Under these standards, an issuer’s audit committee must be composed of independent directors and must be directly responsible for the appointment, compensation and oversight of the issuer’s audit firm. The committee also must establish procedures for handling complaints regarding accounting or internal control matters of the issuer, including confidential methods for addressing concerns raised by employees. Many foreign jurisdictions don’t require issuers to have audit committees, although some are studying their possible use.

Also, some countries, such as Germany, require that employees, who would not be viewed as ‘independent’ under the Act, serve on the supervisory board, whose responsibilities include audit oversight functions.

We are aware of the fact that requirements such as these can come into conflict with internal corporate structures and legal requirements in home jurisdictions of foreign private issuers. Some of the requirements for audit committees under Sarbanes-Oxley may go beyond or conflict with local requirements. More subtly, some of the abuses addressed by the Act may be addressed in other jurisdictions in different ways from those required or mandated by the Act.

We have begun the process of dialogue with foreign issuers and regulators, and we will continue that effort.

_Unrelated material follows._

| Crystal | Symmetry | Functional | rms Fermi velocity ⟨v_F²⟩^(1/2) [×10⁵ m/s] |
|---|---|---|---|
| La$_8$RhPt$_2$ intermetallic | C2/m | ML-r2SCAN+rVV10 | 2.64 |
| TmMg$_2$Cu$_9$ intermetallic | P6$_3$/mmc | ML-r²SCAN | 5.76 |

A very important part of our rulemaking processes involves the comment process. It’s not only required by US law, but is also a crucial element in allowing us to get our rules right. It’s a public and transparent process that allows communication between our commission and all interested parties. Foreign issuers have often been reluctant to participate in that process. In the case of the proposed rules implementing the Sarbanes-Oxley Act in particular, I urge foreign companies and their advisors to comment on our rule proposals and to let us know when our proposals conflict with local law or local stock exchange requirements, or where problems that proposals are intended to address are addressed in alternative ways in other jurisdictions. Our final rules may not always address your concerns, but we do promise to listen, and carefully evaluate them, and do our best to harmonise the application of our rules with foreign sovereign requirements.

All of us must consider changes in our markets in a global context. While we will not, and cannot, always share the same vision on every issue, there’s much we can learn from one another, and much that requires us to work together. To facilitate that effort, I am considering providing an SEC presence here in Europe, so our dialogue can take place day in and day out, and we can truly work together and learn from one another.

The cooperative spirit that has served us so well in the past must be our guiding principle as we marshall our collective resources to meet the challenges that lie ahead.

  • This is an excerpt from his speech made last week Wednesday to the European Union in Brussels.